Questions to answer -
**a)** According to the white paper on competency-based interviews, what does the interviewer work from?
**b)** Check each statement against the white paper on competency-based interviews. Reply yes if it agrees and no if it does not, and quote the deciding words exactly.
(i) The example questions are for people interviewing for roles in Sales & Marketing.
(ii) Past performance is treated as a reliable predictor of the future.
(iii) Where appropriate, the questions included cover both individual contributors and management.

Page excerpt -
COMPETENCY BASED INTERVIEWS
Background and example questions for people interviewing for roles in Research & Development.
This white paper is designed to help knowledge workers, professionals & semi-professionals, managers and senior execs CXO level prepare better for interview – this particular article is written to help the candidate approach their interview better informed and more prepared.
Where appropriate, in each occupational discipline, we have included questions for both individual contributors and management questions for individual disciplines.
This white paper specifically addresses the issues of how-to best approach handling competency-based interviews.
Here’s what we’ve got for you:
- What does competency-based interviewing mean?
- How to second guess what questions may arise and how to answer them?
- Question bank – Examples of generic competency based interview questions which you may expect.
- Examples of specific questions, appertaining to people interviewing for jobs in Research & Development.
What does competency-based interviewing mean?
Competency-based interviews are structured, with the interviewer working from a set of pre-determined questions.
They work on the basis that your past performance is a reliable predictor of the future, so you can expect to be asked a number of questions that will require you to draw on specific aspects of your past performance.
Competency-based interview questions will typically begin:
- Tell me about a time when?
- Tell us what approach you took?
- Describe an occasion when?
- How did you go about?
- Give me an example when?
These are often based around core behavioural competencies such as:
|Initiative and innovation.||Developing others.||Delivering results.|
|Team leading.||Interpersonal skills.||Learning & self-development.|
|Communication||Planning and organising.||Analytical thinking.|
|Strategic thinking.||Building relationships.||Teamwork and collaboration.|
However, competency-based interview questions are more likely to be put to you in a specific context, determined by the requirements of the job and what is to be accomplished / achieved.

Data -

Computed values

compound  space group  method  result
InNF  C2/m  r2SCAN+rVV10  hole mass (along b) 0.59 m_e; hole mass (along a) 1.3 m_e
K2La2IrO7  R-3c  r²SCAN  sizes of spin moments (with spin-orbit coupling, Ir) 1.10 μB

Exercise responses -
**a)** A set of pre-determined questions.

**b)**
(i) No: "example questions for people interviewing for roles in Research & Development"
(ii) Yes: "your past performance is a reliable predictor of the future"
(iii) Yes: "we have included questions for both individual contributors and management questions for individual disciplines"